Glad to read that. :slight_smile:

I flashed my driver with anduril firmware and I really like it. I have some questions:

  1. Is there a way to turn off the thermal stepdown?
  2. Can you add brighter, dimmer option to the tactical strobe?

1. Disable USE_THERMAL_REGULATION at compile time. (should compile, but is untested)

2. Perhaps. It wouldn’t be difficult. Not sure if it’s a thing many people want though; usually tactical strobes only go at the maximum brightness. On small high-powered lights this risks overheating though, so it’d probably be a good idea to lower it for those or make it configurable.

On my Q8 with Andúril sometimes in the momentary tactical mode it leave the main led on after a few presses. I didn’t know the exact press combination but playing with it and somtimes it stays on. And once I got in ramping stuck in one level and no button presses helped just when I disconnected power.
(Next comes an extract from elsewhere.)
{"compound": "SiO₂ over Si₃N₄", "system": "N vacancy (charge -3; 4.6 Å into the amorphous Si3N4 from the interface; nearest its centre are Si at 1.4 Å, Si at 1.5 Å and N at 2.4 Å) in a stack", "method": "PBEsol on HSE06 geometries", "remark": "atoms' shifts narrowly missed their lab check; one small model of the interface; atoms move off their sites", "defect-induced initial-state Si 2p CLS of a single atom at 1.4 Å from the centre of the defect [eV]": -1.40, "defect-induced initial-state Si 2p CLS of a single atom at 1.5 Å from the centre of the defect [eV]": -1.89, "defect-induced chemical shift of the nitrogen 1s binding energy (initial state, one atom, lower-valued of 2 environments at 2.4 Å from the defect centre) [eV]": -1.83, "defect-induced N 1s core-level binding energy shift (initial-state approximation, single atom at 2.4 Å from the defect centre, higher-valued of 2 groups there) [eV]": -0.58, "defect-induced initial-state N 1s CLS of a single atom at 2.5 Å from the centre of the defect [eV]": -1.49, "defect-induced initial-state N 1s CLS of a single atom at 2.6 Å from the centre of the defect [eV]": -2.73}
{"compound": "monoclinic hafnium oxide", "space_group": "P2₁/c", "system": "Hᵢ-Nᵢ complex, charge -1, spin 1/2, about C1 symmetry, nucleus: Hf with 7 O at 2.12 to 2.30 Å, 1 N at 2.21 Å and 1 H at 2.45 Å, 2.21 Å from the atom with the most spin", "method": "DD-PBE0 on HSE06 geometries", "remark": "this charge is never the stable one", "net spin within the atom's Voronoi cell [electrons]": -0.010}
{"compound": "amorphous InGaZnO₄ quenched at 270 K/ps", "system": "interstitial H (charge 0; as H on metal; nearest metals Zn at 1.8 Å, Ga at 2.3 Å, Zn at 2.4 Å, Ga at 2.5 Å and Ga at 3.3 Å)", "method": "r2SCAN", "remark": "not checked against measurements; a learned potential made the glass; the structure isn't a minimum in HSE06; this form is never the stable one in HSE06", "In, Ga and H hyperfine-induced ESR width (SD of the full spectrum about its centre) [mT]": 18.6, "RMS field spread σ_B of the whole In, Ga and H EPR hyperfine pattern about its center of gravity (largest single-nucleus contribution excluded) [mT]": 4.7, "spin delocalization (participation ratio, fraction of the ~170-atom cell)": 0.033}
{"compound": "In-Zn-O in the amorphous phase (In:Zn at. ratio 1:1)", "system": "Zn atom (bonded to 4 O; 3.31 Å from the defect) at an O vacancy (charge 0; the missing O was bonded to 1 In and 3 Zn; nearest metals In at 1.7 Å, Zn at 1.7 Å, Zn at 1.7 Å, Zn at 2.6 Å and Zn at 3.3 Å)", "method": "LAK on r2SCAN geometries", "remark": "such values missed their lab check; a learned potential made the glass", "C_Q(⁶⁷Zn) [MHz]": 26.4}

I still need to tweak the debouncing and event detection a little more, to handle extra-noisy switches. It mostly works, but can run into some weirdness when the switch bounces for an unusually long time. It’s a bit difficult to test though, since I haven’t found any really-noisy switches to test with.

Maybe I can find a noisy switch somewhere in my drawers of parts.

A scope would help too, so I could measure this stuff instead of guessing. I usually do pretty well at programming blind, but it sure is helpful to have data to work with instead of just theories.